The action has the Tories rattled. Workers are discussing how to keep the pressure on. Sandra, a social worker and Unison member in Islington, north London, said unions should call more strikes. 

“Some people worry about losing money striking,” she told Socialist Worker. “But it’s also because they’re wondering if there will be more than one day. I think we definitely need more than that if we want to break the pay freeze.”

There have been arguments among workers about whether unions are serious about winning. Ann Marie stressed that unions “need to cash in on the momentum of 10 July” and not limit the action to a one-day walkout.

Mick Keeley, a Unite member at Sheffield council, agreed. “This strike is a fightback against a government that hates public sector workers and wants to privatise us out of existence,” he told Socialist Worker.

“It’s got to be a sustained campaign.”

The strikes on 10 July will be a tremendous show of strength against the government. Workers in every union will need to organise to pressure their union leaders to build on the action and fight to win. 

Send us reports

We want Socialist Worker to have the best coverage of the strikes on 10 July. Email us reports from picket lines, rallies or protests. Send us pictures of picket lines and banners. The higher the resolution the better. Email us quotes of what people say and what issues come up. And we’ll make sure everyone knows what strikers think. Email [email protected]

Tory cuts and austerity are wrecking our lives...

The Tories are wrecking workers’ lives. 

Sarah, a primary school teacher in Manchester, is fuming about plans to bring in performance-related pay in schools.

“My husband is a teacher too and we’ve just had a baby,” she told Socialist Worker. 

“But we can’t afford to buy a house. And performance related pay means I could be on the same wages five or ten years down the line.”

Unison member Sabera Mulla is a school support worker in Kirklees, west Yorkshire. 

She told Socialist Worker, “A lot of Unison members are single parents and earn less than the living wage.

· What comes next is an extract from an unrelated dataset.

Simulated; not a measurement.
{"series": "on α-cristobalite SiO₂(101) with 4.9 single silanols per nm²: SiH₃L binds at O–H and loses L as HL", "what_changes": "the ligand L", "about": "These values are gathered from the members' own records, and the series may have further members that aren't given here. A pair of members is compared in the methods that have both. The methods disagree on it if two put it in opposite orders, each by more than any stated margin, and it's otherwise too close to tell if one is within that margin. Signs are counted likewise. A percentage is null where the mean size is within the margin. Agreement between methods doesn't show that they're right.", "quantities": [{"quantity": "the barrier from the lowest earlier minimum on the surface to the saddle, in eV", "methods_and_checks": ["Plane-wave PAW DFT on slabs in the DFT code, with no zero-point terms. A learned potential proposed the structures, r²SCAN+rVV10 converged them, and any other method is a single point on those. This sort of step missed our check against measurements. Against 4 measured apparent activation energies, of silanes with silica's OH and of water with Al–CH₃, with zero-point terms added, r²SCAN+rVV10 was off by 0.27 eV on average (31% of their mean size), and too low in 2. On the same structures the error was 0.26 eV (30%) in HSE06-D3(BJ), 0.28 eV (33%) in rev-vdW-DF2, 0.48 eV (56%) in RPBE. Of 5 differences over 0.3 eV between those cases, r²SCAN+rVV10 had the right sign in 3, and was off by 0.45 eV (55%) on average. One reference was measured in supercritical CO₂, and one is our slope through two measured rates. No barrier of a metal precursor, or on a nitride, was checked. As a rough test of energies, one molecule's ligand exchanges in r²SCAN+rVV10 released this share of a whole cycle's measured heat, which includes the film's condensation: 72% for Al₂O₃. RPBE has no dispersion term, so can put a state that dispersion binds, as it does a large adsorbed molecule, far too high. The methods' agreement is therefore also counted without it. A value “on a cluster” is a hybrid's on the slab, corrected to the named method on a cluster that is cut from it, and so isn't independent of that hybrid's."], "members": [{"member": "NSi₂H₆", "r²SCAN+rVV10": 0.81, "CCSD(T) on a cluster": 0.86, "HSE06-D3(BJ)": 0.87, "rev-vdW-DF2": 0.72, "RPBE": 0.98, "ωB97M-V": 0.82}, {"member": "NiPr₂", "r²SCAN+rVV10": 0.35, "CCSD(T) on a cluster": 0.36, "HSE06-D3(BJ)": 0.38, "rev-vdW-DF2": 0.32, "RPBE": 0.46, "ωB97M-V": 0.32}, {"member": "SiH₃", "note": "Its own record lists a doubt.", "r²SCAN+rVV10": 1.73, "CCSD(T) on a cluster": 1.96, "HSE06-D3(BJ)": 1.76, "rev-vdW-DF2": 1.7, "RPBE": 1.71, "ωB97M-V": 1.86}], "agreement": {"margin": 0.03, "all methods but CCSD(T) on a cluster and RPBE": {"on_each_member's_sign": {"agree": 3, "disagree": 0}, "on_each_pair's_order": {"agree": 3, "disagree": 0}}, "all methods": {"on_each_member's_sign": {"agree": 3, "disagree": 0}, "on_each_pair's_order": {"agree": 3, "disagree": 0}}, "HSE06-D3(BJ) against r²SCAN+rVV10": {"on_each_member's_sign": {"agree": 3, "disagree": 0}, "on_each_pair's_order": {"agree": 3, "disagree": 0}, "mean_difference": 0.04, "mean_absolute_difference_as_percent_of_the_mean_size": 4.2, "mean_absolute_difference_in_changes_between_members_as_percent_of_their_mean_size": 2.2}, "rev-vdW-DF2 against r²SCAN+rVV10": {"on_each_member's_sign": {"agree": 3, "disagree": 0}, "on_each_pair's_order": {"agree": 3, "disagree": 0}, "mean_difference": -0.05, "mean_absolute_difference_as_percent_of_the_mean_size": 5.2, "mean_absolute_difference_in_changes_between_members_as_percent_of_their_mean_size": 4.3}, "ωB97M-V against r²SCAN+rVV10": {"on_each_member's_sign": {"agree": 3, "disagree": 0}, "on_each_pair's_order": {"agree": 3, "disagree": 0}, "mean_difference": 0.0367, "mean_absolute_difference_as_percent_of_the_mean_size": 5.9, "mean_absolute_difference_in_changes_between_members_as_percent_of_their_mean_size": 11.6}, "CCSD(T) on a cluster against r²SCAN+rVV10": {"on_each_member's_sign": {"agree": 3, "disagree": 0}, "on_each_pair's_order": {"agree": 3, "disagree": 0}, "mean_difference": 0.0967, "mean_absolute_difference_as_percent_of_the_mean_size": 10.0, "mean_absolute_difference_in_changes_between_members_as_percent_of_their_mean_size": 15.9}, "RPBE against r²SCAN+rVV10": {"on_each_member's_sign": {"agree": 3, "disagree": 0}, "on_each_pair's_order": {"agree": 3, "disagree": 0}, "mean_difference": 0.0867, "mean_absolute_difference_as_percent_of_the_mean_size": 10.4, "mean_absolute_difference_in_changes_between_members_as_percent_of_their_mean_size": 13.8}}}, {"quantity": "the largest rise on the whole way from the reactants to the products, any desorption included, in eV", "methods_and_checks": ["Plane-wave PAW DFT on slabs in the DFT code, with no zero-point terms. A learned potential proposed the structures, r²SCAN+rVV10 converged them, and any other method is a single point on those. This sort of step missed our check against measurements. Against 4 measured apparent activation energies, of silanes with silica's OH and of water with Al–CH₃, with zero-point terms added, r²SCAN+rVV10 was off by 0.27 eV on average (31% of their mean size), and too low in 2. On the same structures the error was 0.26 eV (30%) in HSE06-D3(BJ), 0.28 eV (33%) in rev-vdW-DF2, 0.48 eV (56%) in RPBE. Of 5 differences over 0.3 eV between those cases, r²SCAN+rVV10 had the right sign in 3, and was off by 0.45 eV (55%) on average. One reference was measured in supercritical CO₂, and one is our slope through two measured rates. No barrier of a metal precursor, or on a nitride, was checked. As a rough test of energies, one molecule's ligand exchanges in r²SCAN+rVV10 released this share of a whole cycle's measured heat, which includes the film's condensation: 72% for Al₂O₃. RPBE has no dispersion term, so can put a state that dispersion binds, as it does a large adsorbed molecule, far too high. The methods' agreement is therefore also counted without it. A value “on a cluster” is a hybrid's on the slab, corrected to the named method on a cluster that is cut from it, and so isn't independent of that hybrid's."], "members": [{"member": "NSi₂H₆", "r²SCAN+rVV10": 0.81, "CCSD(T) on a cluster": 0.86, "HSE06-D3(BJ)": 0.87, "rev-vdW-DF2": 0.72, "RPBE": 1.17, "ωB97M-V": 0.82}, {"member": "NiPr₂", "r²SCAN+rVV10": 0.45, "CCSD(T) on a cluster": 0.46, "HSE06-D3(BJ)": 0.44, "rev-vdW-DF2": 0.34, "RPBE": 0.74, "ωB97M-V": 0.5}, {"member": "SiH₃", "note": "Its own record lists a doubt.", "r²SCAN+rVV10": 1.73, "CCSD(T) on a cluster": 1.96, "HSE06-D3(BJ)": 1.76, "rev-vdW-DF2": 1.7, "RPBE": 1.96, "ωB97M-V": 1.86}], "agreement": {"margin": 0.03, "all methods but CCSD(T) on a cluster and RPBE": {"on_each_member's_sign": {"agree": 3, "disagree": 0}, "on_each_pair's_order": {"agree": 3, "disagree": 0}}, "all methods": {"on_each_member's_sign": {"agree": 3, "disagree": 0}, "on_each_pair's_order": {"agree": 3, "disagree": 0}}, "HSE06-D3(BJ) against r²SCAN+rVV10":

“We’re sick of the pay freeze. People are having to sacrifice taking their children on days out because they don’t have enough money. They can’t do anything as a family.”

Paul, a firefighter in Manchester, said attacks on pensions put his future under threat. 

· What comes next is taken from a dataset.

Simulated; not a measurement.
{"formula": "Fe4TeSe3", "space_group": "Amm2", "property": "phonon spectrum", "method": {"name": "harmonic phonons by finite displacements in r²SCAN+rVV10", "program": "The DFT code for the forces and phonopy 4.13 for the interpolation, with our own scripts for the force constants and sums", "known_error": "In our tests of r²SCAN on magnetic insulators, mostly with a U, the highest optical frequency at Γ, without any longitudinal shift, was typically 1% from the measured one and at worst 35% (17 crystals), and the entropy, which lacks the spins' part, up to 22% too low (4)."}, "notes": ["The force constants are from frozen waves at 6 distinct wavevectors, on a superlattice that is at least 7 Å across.", "Its magnetic state has less symmetry than its space group, as has any distortion that comes with it, which can split modes, and where it makes two kinds of one named point, the softer is listed.", "The sums over the modes are given whether or not the crystal survives to each temperature, and leave out anharmonicity, thermal expansion and the spins' part.", "An instability between the calculated wavevectors could be missed, as could a weak one to a uniform strain.", "The Debye temperature is that of a Debye spectrum with the same mean frequency, and can lie far from the usual one, which rests on the sound waves.", "The dispersion's lines are in the reciprocal axes of the conventional cell, and run from Γ up to the wave that doubles the primitive cell. A point with * is interpolated, which is least sure for the lowest branches, and can make a real mode imaginary. On a superlattice under 10 Å across, a low mode with * can be off by half or more, as one was in our test of HfVGe. The moments make some equivalent directions unlike. Each line is only one of those, and its indices don't say which. Without the LO–TO splitting, its longitudinal modes may be too low at ζ = 0, and any interpolated point is less sure.", "Wavevectors q are in the reciprocal axes of the conventional cell.", "The values leave out spin–orbit coupling.", "The remaining notes are on the crystal's structure and ground state.", "In square sheets of Fe in tetrahedra, r²SCAN gives moments that are too large, and often a gap. Real crystals with such sheets are mostly metals, with smaller moments or, as in FeSe and LiFeAs, no magnetic order.", "r²SCAN+rVV10 can choose the wrong magnetic order, or give one to a crystal that really has none."], "caution": "Some of these results are doubtful; see the notes after them.", "structure": {"cell": {"a": 3.939, "b": 7.865, "c": 11.463}, "sites": [["Fe", "2a", 0, 0, -0.0022], ["Fe", "2a", 0, 0, 0.5], ["Fe", "4e", 0.5, 0.2519, 0.4993], ["Te", "2b", 0.5, 0, 0.3523], ["Se", "2b", 0.5, 0, 0.8735], ["Se", "4d", 0, 0.2496, 0.6232]], "relaxed_in": "r²SCAN+rVV10", "starting_structure": "a calculated one from the Materials Project"}, "values": {"has_imaginary_modes": false, "highest_frequency_cm-1": 278, "optical_frequencies_at_gamma_cm-1": [60, 62, 78, 88, 103, 110, 146, 150, 175, 184, 203, 210, 219, 223, 238, 247, 249, 250, 257, 262, 272], "frequencies_at_zone_boundary_cm-1": {"q = (0, 0, 1)": [28, 30, 43, 68, 72, 77, 89, 100, 107, 143, 146, 170, 184, 202, 210, 218, 223, 239, 246, 249, 249, 256, 260, 272], "q = (0, 1/2, 1/2)": [32, 41, 51, 55, 64, 65, 94, 106, 115, 127, 162, 165, 185, 189, 213, 224, 224, 241, 246, 246, 251, 258, 264, 272], "q = (1/2, 1/2, 1/2)": [56, 60, 64, 67, 102, 103, 112, 113, 137, 147, 151, 152, 189, 198, 199, 204, 225, 230, 234, 236, 251, 269, 270, 274], "q = (1/2, 0, 1)": [60, 63, 66, 71, 83, 88, 110, 120, 143, 150, 158, 158, 169, 184, 216, 218, 219, 231, 241, 242, 247, 256, 270, 278], "q = (1/2, 0, 0)": [68, 68, 71, 76, 83, 88, 109, 120, 138, 148, 156, 158, 168, 184, 216, 216, 220, 232, 241, 241, 248, 254, 269, 277]}, "dispersion_cm-1": {"(ζ, 0, 0)": {"ζ = 0": [0, 0, 0, 60, 62, 78, 88, 103, 110, 146, 150, 175, 184, 203, 210, 219, 223, 238, 247, 249, 250, 257, 262, 272], "ζ = 1/8*": [21, 25, 35, 56, 63, 86, 96, 104, 114, 146, 149, 171, 184, 204, 208, 215, 225, 236, 241, 250, 253, 257, 264, 270], "ζ = 1/4*": [41, 48, 58, 62, 68, 99, 101, 111, 125, 146, 147, 162, 187, 194, 199, 222, 226, 234, 236, 247, 254, 256, 268, 271], "ζ = 3/8*": [58, 64, 66, 74, 76, 95, 107, 119, 135, 148, 151, 156, 177, 190, 201, 222, 228, 232, 237, 242, 250, 256, 268, 275], "ζ = 1/2": [68, 68, 71, 76, 83, 88, 109, 120, 138, 148, 156, 158, 168, 184, 216, 216, 220, 232, 241, 241, 248, 254, 269, 277]}, "(0, ζ, 0)": {"ζ = 0": [0, 0, 0, 60, 62, 78, 88, 103, 110, 146, 150, 175, 184, 203, 210, 219, 223, 238, 247, 249, 250, 257, 262, 272], "ζ = 1/4*": [16, 27, 36, 50, 67, 71, 92, 105, 112, 136, 157, 172, 184, 199, 209, 219, 230, 238, 243, 249, 252, 258, 262, 272], "ζ = 1/2*": [34, 43, 50, 56, 62, 64, 94, 106, 116, 127, 162, 165, 185, 189, 213, 224, 224, 241, 245, 246, 251, 258, 264, 272], "ζ = 3/4*": [39, 40, 43, 56, 68, 75, 92, 104, 109, 133, 155, 168, 183, 198, 208, 219, 229, 238, 243, 249, 251, 257, 260, 273], "ζ = 1": [28, 30, 43, 68, 72, 77, 89, 100, 107, 143, 146, 170, 184, 202, 210, 218, 223, 239, 246, 249, 249, 256, 260, 272]}, "(0, 0, ζ)": {"ζ = 0": [0, 0, 0, 60, 62, 78, 88, 103, 110, 146, 150, 175, 184, 203, 210, 219, 223, 238, 247, 249, 250, 257, 262, 272], "ζ = 1/4*": [10, 11, 16, 61, 63, 78, 88, 102, 110, 146, 149, 175, 184, 203, 210, 219, 223, 238, 247, 249, 250, 257, 261, 272], "ζ = 1/2*": [20, 21, 30, 64, 66, 77, 89, 101, 109, 145, 148, 173, 184, 203, 210, 218, 223, 238, 246, 249, 249, 256, 261, 272], "ζ = 3/4*": [26, 27, 39, 67, 70, 77, 89, 100, 108, 144, 146, 171, 184, 202, 210, 218, 223, 239, 246, 249, 249, 256, 261, 272], "ζ = 1": [28, 30, 43, 68, 72, 77, 89, 100, 107, 143, 146, 170, 184, 202, 210, 218, 223, 239, 246, 249, 249, 256, 260, 272]}}, "density_of_states": {"bin_width_cm-1": 20, "percent_of_modes": [0, 3, 9, 8, 5, 9, 5, 7, 5, 7, 7, 12, 13, 9]}, "mean_frequency_cm-1": 165, "mean_frequency_by_element_cm-1": {"Fe": 189, "Te": 115, "Se": 150}, "debye_temperature_of_the_mean_frequency_K": 317, "widest_gap_cm-1": 0, "zero_point_energy_meV_per_atom": 30.7, "vibrational_free_energy_meV_per_atom": {"50 K": 30, "100 K": 25, "200 K": 5, "298 K": -27, "600 K": -166, "1000 K": -409}, "vibrational_entropy_J_per_K_mol_atoms": {"50 K": 4.7, "100 K": 12.8, "200 K": 26.0, "298 K": 35.1, "600 K": 52.0, "1000 K": 64.6}, "isochoric_heat_capacity_J_per_K_mol_atoms": {"50 K": 7.7, "100 K": 15.8, "200 K": 21.8, "298 K": 23.4, "600 K": 24.6, "1000 K": 24.8}, "isochoric_specific_heat_at_298_K_J_per_g_K": 0.319, "mean_on_site_force_constant_N_per_m": {"Fe": 134, "Te": 129, "Se": 130}, "rms_displacement_along_one_axis_at_298_K_Å": {"Fe": 0.113, "Te": 0.111, "Se": 0.114}, "rms_displacement_along_one_axis_at_0_K_Å": {"Fe": 0.047, "Te": 0.04, "Se": 0.045}, "rms_displacement_by_axis_at_298_K_Å": {"Fe": {"a": 0.099, "b": 0.1, "c": 0.136}, "Te": {"a": 0.107, "b": 0.114, "c": 0.111}, "Se": {"a": 0.112, "b": 0.112, "c": 0.119}}}, "ground_state": {"method": "r²SCAN+rVV10", "program": "dft", "energy_above_hull_meV_per_atom": 3, "magnetic_order": "antiferromagnetic"}, "notes_on_the_results": {"notes": ["No Born charges could be had, so the LO–TO splitting is left out near Γ, and the top of each band of modes may be too low. So may the highest frequency, and any gap between the bands may be too wide or not be real.", "The zone's boundary is listed only where a wave doubles the cell. The softest mode there has 43% of its kinetic energy on Se, 39% on Fe and 18% on Te, and moves the atoms mostly along b.", "The spectrum has no gap wider than 6 cm⁻¹.", "The displacements are rough, since they rest on long waves that slide layers, chains or molecules past one another.", "The forces are those of its calculated antiferromagnetic order at 0 K.", "The remaining notes are on the crystal's structure and ground state.", "In its magnetic order, a distortion strains the crystal by up to 2.8% and shifts atoms by up to 0.02 Å, which is averaged out in the structure that is given."]}, "run_times": {"this_property": ["r²SCAN+rVV10 single point, 117 runs (spin-polarised): from 29 s (16 atoms, 160 k-points) to 4.3 min (32 atoms, 80 k-points) on 16 vCPUs (AMD EPYC), summing to 4.2 h.", "PBEsol+U single point (16 atoms, 30 k-points, spin-polarised): 16 s on 4 vCPUs (AMD EPYC).", "PBEsol+U single point (16 atoms, 128 k-points, spin-polarised): 19 s on 16 vCPUs (AMD EPYC).", "PBEsol+U relaxation, 2 runs (16 atoms, spin-polarised): 22 s (60 k-points, 7 steps) and 24 s (128 k-points, 2 steps) on 16 vCPUs (AMD EPYC).", "PBEsol+U single point with band energies, 3 runs (16 atoms, 128 k-points, spin-polarised): from 25 s (bands at 15 k-points) to 78 s (bands at 111 k-points) on 16 vCPUs (AMD EPYC), summing to 2.2 min.", "PBEsol+U DFPT permittivity and Born charges with their ground state, 2 runs (16 atoms, spin-polarised): 19 min (128 k-points, 512-point k-mesh for the field's response in a reduced basis) and 3.5 h (432 k-points) on 32 vCPUs.", "phonopy, phonon spectrum and thermal properties from given force constants (8 atoms): 2 s on 4 vCPUs (Intel Xeon).", "phonopy, phonon density of states from given force constants (8 atoms): 1 s on 4 vCPUs (Intel Xeon).", "phonopy, phonon dispersion from given force constants (8 atoms): 2 s on 4 vCPUs (Intel Xeon).", "Together these used 190 vCPU-hours."]}}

“I joined on a pension plan that meant my family would be protected and they want to rob that from me,” he told Socialist Worker.

“I could lose up to half my pension. We can’t back down.”

...and we're not all in it together

Tory toffs David Cameron and George Osborne claim we’ve all been making sacrifices over the last year four years

There are 104 billionaires in Britain with an average of £3 billion each

The poorest fifth of people in Britain share less than a tenth of that—just £28 billion, an average of £2,230 each

The super rich parasites have seen their total wealth rise by £56 billion over the past year. This is partly thanks to the Tories slashing the top rate of tax from 50p to 45p. Where’s our share?

Firefighters are angry at Tory attacks on their pensions

Firefighters are angry at Tory attacks on their pensions (Pic: Guy Smallman)

Firefighters call more action

Firefighters are set to strike over eight days from Monday of next week following their strike on 10 July. 

Workers will walk out in a timetable of strikes lasting up to three hours each. 

Riccardo La Torre, Essex FBU brigade chair, told Socialist Worker “We called for eight days all out—but this is a step in the right direction.”

Firefighters have been in a dispute with the Tories for three years.

They are fighting proposals to rob up to half of firefighters’ pensions if they are unable to work until they are 60.

 “To go out with over a million workers on 10 July is vital for workers in our struggle.

"It’s about cuts, pay and austerity generally.

"Living standards are dropping and firefighters are being asked to pay more into our pension, which is likely to be stolen from us in old age.

"We are all feeling the effects. We have to stand up together.”